WORK ORDER = In the data that follows, find the line with "O -6.26 6.386 24.921"; transcribe it, every later line up to the one with "Se -4.264 4.821 43.782", and that line as well, exactly and with no others.

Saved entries
- Opening Delimiter -

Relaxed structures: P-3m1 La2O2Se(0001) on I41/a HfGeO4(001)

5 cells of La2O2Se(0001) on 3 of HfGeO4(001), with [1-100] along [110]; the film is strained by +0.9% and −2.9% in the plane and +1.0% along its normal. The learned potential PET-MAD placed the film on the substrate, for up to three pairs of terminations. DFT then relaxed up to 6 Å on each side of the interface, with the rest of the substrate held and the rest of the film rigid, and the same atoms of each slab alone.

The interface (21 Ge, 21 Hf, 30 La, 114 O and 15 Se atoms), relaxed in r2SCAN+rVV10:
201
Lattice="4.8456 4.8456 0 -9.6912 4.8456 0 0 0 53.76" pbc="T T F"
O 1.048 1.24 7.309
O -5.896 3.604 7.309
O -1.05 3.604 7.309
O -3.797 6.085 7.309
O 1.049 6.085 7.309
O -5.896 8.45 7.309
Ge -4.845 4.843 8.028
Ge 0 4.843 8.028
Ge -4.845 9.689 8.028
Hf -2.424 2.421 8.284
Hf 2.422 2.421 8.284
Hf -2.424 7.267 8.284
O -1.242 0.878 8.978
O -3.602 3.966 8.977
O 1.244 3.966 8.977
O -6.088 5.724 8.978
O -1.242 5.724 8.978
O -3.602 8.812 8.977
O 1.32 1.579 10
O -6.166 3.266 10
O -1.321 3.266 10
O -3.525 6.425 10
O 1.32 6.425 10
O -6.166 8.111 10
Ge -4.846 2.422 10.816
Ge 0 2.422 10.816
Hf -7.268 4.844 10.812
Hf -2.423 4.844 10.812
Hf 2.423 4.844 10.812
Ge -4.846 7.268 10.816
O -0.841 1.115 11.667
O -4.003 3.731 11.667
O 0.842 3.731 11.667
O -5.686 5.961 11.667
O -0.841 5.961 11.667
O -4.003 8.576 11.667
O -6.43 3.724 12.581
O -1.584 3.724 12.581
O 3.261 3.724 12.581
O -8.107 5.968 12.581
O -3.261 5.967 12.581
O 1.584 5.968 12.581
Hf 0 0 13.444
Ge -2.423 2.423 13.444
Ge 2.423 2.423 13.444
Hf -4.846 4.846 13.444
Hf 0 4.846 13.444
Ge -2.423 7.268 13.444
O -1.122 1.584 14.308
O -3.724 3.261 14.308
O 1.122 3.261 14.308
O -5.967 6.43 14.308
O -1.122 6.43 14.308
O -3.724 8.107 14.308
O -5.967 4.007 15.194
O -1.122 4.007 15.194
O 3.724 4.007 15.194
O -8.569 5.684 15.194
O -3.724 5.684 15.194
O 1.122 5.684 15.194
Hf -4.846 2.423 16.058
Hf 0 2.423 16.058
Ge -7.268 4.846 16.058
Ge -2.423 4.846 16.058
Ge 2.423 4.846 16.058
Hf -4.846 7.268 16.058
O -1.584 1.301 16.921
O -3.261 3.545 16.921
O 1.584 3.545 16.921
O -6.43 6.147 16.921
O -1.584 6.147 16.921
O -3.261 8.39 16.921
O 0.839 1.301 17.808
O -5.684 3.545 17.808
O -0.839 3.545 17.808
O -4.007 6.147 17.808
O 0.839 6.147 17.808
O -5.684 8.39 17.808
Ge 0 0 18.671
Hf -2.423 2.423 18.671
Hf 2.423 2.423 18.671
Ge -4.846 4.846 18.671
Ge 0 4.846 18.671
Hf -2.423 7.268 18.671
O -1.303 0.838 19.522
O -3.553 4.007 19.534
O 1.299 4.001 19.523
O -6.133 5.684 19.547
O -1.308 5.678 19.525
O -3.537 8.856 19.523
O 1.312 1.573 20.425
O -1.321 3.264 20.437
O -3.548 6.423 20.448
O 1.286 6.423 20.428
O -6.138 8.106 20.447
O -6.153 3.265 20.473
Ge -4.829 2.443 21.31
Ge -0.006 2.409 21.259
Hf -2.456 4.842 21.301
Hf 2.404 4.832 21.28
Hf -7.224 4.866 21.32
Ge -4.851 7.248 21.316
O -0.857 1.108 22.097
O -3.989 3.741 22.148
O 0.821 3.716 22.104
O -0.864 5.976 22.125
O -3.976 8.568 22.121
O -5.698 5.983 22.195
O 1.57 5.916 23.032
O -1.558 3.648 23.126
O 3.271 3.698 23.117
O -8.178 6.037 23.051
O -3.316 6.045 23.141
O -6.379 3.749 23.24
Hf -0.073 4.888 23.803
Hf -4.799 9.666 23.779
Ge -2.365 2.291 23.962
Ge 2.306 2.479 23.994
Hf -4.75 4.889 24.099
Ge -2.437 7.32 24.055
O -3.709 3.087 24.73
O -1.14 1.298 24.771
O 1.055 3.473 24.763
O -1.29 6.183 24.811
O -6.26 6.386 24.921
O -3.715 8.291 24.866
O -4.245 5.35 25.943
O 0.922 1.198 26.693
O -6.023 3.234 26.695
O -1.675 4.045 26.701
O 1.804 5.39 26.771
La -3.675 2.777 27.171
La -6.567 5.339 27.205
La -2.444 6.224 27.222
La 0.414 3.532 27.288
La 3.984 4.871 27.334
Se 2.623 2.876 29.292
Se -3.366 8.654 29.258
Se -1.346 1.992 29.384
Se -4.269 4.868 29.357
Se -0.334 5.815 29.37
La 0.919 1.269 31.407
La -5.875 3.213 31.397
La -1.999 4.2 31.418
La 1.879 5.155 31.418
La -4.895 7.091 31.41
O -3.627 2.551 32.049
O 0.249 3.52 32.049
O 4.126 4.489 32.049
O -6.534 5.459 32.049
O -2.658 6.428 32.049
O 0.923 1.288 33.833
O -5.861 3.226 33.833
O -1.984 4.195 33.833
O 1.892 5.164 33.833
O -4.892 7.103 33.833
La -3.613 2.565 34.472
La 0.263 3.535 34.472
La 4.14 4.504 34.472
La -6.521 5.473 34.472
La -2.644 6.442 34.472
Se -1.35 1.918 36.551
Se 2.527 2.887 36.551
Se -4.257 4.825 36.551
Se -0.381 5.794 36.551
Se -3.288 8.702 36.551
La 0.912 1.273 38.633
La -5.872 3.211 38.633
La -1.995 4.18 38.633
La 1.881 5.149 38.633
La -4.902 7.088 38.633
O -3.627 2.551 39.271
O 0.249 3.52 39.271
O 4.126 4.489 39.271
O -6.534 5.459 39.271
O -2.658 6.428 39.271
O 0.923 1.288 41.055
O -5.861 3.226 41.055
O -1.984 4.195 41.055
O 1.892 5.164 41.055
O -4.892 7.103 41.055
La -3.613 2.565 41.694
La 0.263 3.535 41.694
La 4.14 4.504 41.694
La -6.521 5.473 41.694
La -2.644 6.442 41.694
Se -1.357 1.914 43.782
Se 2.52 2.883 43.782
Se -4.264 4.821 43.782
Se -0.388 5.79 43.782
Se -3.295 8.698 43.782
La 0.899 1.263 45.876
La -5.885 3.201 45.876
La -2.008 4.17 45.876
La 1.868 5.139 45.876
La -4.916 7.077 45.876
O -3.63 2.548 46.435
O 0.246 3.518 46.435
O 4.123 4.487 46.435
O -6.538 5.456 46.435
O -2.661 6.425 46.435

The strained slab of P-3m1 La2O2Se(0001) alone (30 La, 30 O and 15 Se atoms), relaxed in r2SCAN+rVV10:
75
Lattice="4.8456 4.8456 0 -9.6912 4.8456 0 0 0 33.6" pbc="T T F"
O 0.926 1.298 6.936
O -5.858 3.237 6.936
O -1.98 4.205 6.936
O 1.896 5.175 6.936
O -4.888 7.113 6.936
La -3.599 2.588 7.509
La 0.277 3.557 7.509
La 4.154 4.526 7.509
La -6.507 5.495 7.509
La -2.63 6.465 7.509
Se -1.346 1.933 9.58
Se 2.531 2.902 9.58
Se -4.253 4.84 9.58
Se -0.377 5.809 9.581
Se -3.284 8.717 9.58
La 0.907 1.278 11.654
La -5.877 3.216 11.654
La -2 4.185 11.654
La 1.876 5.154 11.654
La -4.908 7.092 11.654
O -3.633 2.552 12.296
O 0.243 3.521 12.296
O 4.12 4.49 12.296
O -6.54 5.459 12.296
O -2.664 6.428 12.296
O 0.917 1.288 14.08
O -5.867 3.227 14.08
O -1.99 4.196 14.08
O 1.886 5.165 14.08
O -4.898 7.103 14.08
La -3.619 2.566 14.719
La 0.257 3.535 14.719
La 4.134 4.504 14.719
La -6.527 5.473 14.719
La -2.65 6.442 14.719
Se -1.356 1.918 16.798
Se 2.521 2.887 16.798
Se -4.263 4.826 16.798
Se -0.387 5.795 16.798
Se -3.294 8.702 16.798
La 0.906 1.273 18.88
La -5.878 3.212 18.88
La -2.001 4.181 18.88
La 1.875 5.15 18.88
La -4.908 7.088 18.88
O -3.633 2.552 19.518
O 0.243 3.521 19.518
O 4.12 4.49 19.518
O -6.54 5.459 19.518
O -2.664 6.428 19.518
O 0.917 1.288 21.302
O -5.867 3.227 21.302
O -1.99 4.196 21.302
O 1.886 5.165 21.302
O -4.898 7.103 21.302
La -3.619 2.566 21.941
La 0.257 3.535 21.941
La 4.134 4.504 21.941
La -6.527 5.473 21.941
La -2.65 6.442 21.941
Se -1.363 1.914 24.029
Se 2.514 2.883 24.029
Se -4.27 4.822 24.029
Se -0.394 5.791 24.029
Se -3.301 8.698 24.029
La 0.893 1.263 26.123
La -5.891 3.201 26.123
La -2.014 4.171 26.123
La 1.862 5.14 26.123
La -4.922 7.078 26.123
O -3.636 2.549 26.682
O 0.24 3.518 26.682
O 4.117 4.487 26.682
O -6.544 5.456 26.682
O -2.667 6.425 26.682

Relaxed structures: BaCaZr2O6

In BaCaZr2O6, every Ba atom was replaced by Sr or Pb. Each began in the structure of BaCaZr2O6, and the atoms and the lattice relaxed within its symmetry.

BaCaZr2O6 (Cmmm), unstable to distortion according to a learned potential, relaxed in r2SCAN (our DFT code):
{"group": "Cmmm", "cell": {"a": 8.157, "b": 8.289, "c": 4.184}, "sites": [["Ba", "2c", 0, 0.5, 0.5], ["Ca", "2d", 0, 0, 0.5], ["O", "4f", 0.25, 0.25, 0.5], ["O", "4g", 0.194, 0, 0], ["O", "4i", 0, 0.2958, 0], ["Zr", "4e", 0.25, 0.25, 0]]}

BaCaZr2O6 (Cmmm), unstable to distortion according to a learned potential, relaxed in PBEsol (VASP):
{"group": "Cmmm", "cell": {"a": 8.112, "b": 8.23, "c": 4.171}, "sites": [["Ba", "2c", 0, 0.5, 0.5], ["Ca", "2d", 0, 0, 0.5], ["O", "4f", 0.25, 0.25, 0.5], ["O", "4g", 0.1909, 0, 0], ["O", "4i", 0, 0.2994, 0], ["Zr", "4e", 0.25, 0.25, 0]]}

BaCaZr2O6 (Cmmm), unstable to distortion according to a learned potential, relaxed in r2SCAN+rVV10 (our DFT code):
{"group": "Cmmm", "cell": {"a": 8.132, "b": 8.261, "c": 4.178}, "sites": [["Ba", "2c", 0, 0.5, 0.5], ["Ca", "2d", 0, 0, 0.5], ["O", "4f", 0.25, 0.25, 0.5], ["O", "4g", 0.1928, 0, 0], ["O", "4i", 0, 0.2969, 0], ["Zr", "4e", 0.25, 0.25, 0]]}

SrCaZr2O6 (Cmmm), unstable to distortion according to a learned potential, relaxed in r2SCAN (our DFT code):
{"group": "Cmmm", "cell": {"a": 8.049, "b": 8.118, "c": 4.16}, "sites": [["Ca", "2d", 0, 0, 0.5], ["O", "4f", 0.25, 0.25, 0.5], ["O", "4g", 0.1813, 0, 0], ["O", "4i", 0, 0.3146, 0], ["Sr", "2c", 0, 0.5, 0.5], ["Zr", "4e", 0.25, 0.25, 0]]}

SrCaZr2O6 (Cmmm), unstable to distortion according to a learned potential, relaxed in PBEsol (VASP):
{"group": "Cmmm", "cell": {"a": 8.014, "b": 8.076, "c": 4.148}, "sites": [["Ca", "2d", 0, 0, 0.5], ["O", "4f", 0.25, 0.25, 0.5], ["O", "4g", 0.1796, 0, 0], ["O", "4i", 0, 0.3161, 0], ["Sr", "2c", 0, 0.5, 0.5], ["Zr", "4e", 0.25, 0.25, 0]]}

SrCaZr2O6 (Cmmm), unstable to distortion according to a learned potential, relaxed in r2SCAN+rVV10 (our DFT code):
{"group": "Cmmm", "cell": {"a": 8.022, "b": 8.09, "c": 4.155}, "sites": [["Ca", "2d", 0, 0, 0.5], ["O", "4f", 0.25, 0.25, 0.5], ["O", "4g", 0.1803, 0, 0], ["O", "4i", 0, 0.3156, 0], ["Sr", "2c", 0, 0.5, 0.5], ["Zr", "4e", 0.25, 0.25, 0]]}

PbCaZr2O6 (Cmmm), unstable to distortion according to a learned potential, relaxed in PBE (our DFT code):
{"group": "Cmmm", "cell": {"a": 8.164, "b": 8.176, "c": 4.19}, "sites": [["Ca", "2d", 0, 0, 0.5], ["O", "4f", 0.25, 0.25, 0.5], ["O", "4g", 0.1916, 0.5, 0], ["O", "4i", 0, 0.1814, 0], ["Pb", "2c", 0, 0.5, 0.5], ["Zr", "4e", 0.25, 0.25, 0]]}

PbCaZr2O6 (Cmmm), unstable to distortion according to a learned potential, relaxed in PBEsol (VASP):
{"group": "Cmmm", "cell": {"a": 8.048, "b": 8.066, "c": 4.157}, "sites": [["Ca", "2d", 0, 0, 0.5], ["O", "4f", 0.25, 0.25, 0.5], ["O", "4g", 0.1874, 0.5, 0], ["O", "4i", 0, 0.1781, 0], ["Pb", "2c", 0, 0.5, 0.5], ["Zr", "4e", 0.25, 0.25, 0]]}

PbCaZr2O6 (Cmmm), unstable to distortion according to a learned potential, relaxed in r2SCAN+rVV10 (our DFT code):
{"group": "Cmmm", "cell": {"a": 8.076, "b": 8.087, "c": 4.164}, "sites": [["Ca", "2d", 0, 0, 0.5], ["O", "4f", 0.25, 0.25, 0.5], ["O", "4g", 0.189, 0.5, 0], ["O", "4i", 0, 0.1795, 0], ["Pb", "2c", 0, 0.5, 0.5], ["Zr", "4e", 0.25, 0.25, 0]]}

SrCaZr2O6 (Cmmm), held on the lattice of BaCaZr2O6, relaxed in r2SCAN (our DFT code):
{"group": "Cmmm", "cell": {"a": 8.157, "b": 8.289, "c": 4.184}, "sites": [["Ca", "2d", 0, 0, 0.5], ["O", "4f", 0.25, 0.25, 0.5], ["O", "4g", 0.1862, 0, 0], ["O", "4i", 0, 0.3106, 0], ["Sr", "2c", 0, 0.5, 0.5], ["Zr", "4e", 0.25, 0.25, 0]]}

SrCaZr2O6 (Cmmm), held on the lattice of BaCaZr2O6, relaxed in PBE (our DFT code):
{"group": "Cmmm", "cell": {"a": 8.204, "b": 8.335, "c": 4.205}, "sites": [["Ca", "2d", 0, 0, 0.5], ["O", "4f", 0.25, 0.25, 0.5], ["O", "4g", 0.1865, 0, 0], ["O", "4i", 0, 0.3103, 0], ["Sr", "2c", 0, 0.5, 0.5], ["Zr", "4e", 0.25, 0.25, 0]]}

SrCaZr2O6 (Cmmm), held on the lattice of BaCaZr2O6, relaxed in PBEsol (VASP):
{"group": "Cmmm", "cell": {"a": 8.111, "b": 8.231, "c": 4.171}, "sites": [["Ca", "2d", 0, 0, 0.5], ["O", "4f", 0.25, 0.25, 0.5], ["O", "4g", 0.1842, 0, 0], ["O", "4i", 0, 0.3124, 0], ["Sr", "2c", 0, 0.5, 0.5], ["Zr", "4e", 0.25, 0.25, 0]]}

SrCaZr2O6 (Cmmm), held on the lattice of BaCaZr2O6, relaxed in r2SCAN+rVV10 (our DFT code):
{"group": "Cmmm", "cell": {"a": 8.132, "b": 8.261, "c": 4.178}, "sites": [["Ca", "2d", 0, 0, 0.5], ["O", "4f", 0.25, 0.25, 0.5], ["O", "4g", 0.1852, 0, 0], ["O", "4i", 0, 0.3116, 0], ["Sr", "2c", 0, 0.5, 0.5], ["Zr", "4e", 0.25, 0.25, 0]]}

- Closing Delimiter -

YOUR RESPONSE =
O -6.26 6.386 24.921
O -3.715 8.291 24.866
O -4.245 5.35 25.943
O 0.922 1.198 26.693
O -6.023 3.234 26.695
O -1.675 4.045 26.701
O 1.804 5.39 26.771
La -3.675 2.777 27.171
La -6.567 5.339 27.205
La -2.444 6.224 27.222
La 0.414 3.532 27.288
La 3.984 4.871 27.334
Se 2.623 2.876 29.292
Se -3.366 8.654 29.258
Se -1.346 1.992 29.384
Se -4.269 4.868 29.357
Se -0.334 5.815 29.37
La 0.919 1.269 31.407
La -5.875 3.213 31.397
La -1.999 4.2 31.418
La 1.879 5.155 31.418
La -4.895 7.091 31.41
O -3.627 2.551 32.049
O 0.249 3.52 32.049
O 4.126 4.489 32.049
O -6.534 5.459 32.049
O -2.658 6.428 32.049
O 0.923 1.288 33.833
O -5.861 3.226 33.833
O -1.984 4.195 33.833
O 1.892 5.164 33.833
O -4.892 7.103 33.833
La -3.613 2.565 34.472
La 0.263 3.535 34.472
La 4.14 4.504 34.472
La -6.521 5.473 34.472
La -2.644 6.442 34.472
Se -1.35 1.918 36.551
Se 2.527 2.887 36.551
Se -4.257 4.825 36.551
Se -0.381 5.794 36.551
Se -3.288 8.702 36.551
La 0.912 1.273 38.633
La -5.872 3.211 38.633
La -1.995 4.18 38.633
La 1.881 5.149 38.633
La -4.902 7.088 38.633
O -3.627 2.551 39.271
O 0.249 3.52 39.271
O 4.126 4.489 39.271
O -6.534 5.459 39.271
O -2.658 6.428 39.271
O 0.923 1.288 41.055
O -5.861 3.226 41.055
O -1.984 4.195 41.055
O 1.892 5.164 41.055
O -4.892 7.103 41.055
La -3.613 2.565 41.694
La 0.263 3.535 41.694
La 4.14 4.504 41.694
La -6.521 5.473 41.694
La -2.644 6.442 41.694
Se -1.357 1.914 43.782
Se 2.52 2.883 43.782
Se -4.264 4.821 43.782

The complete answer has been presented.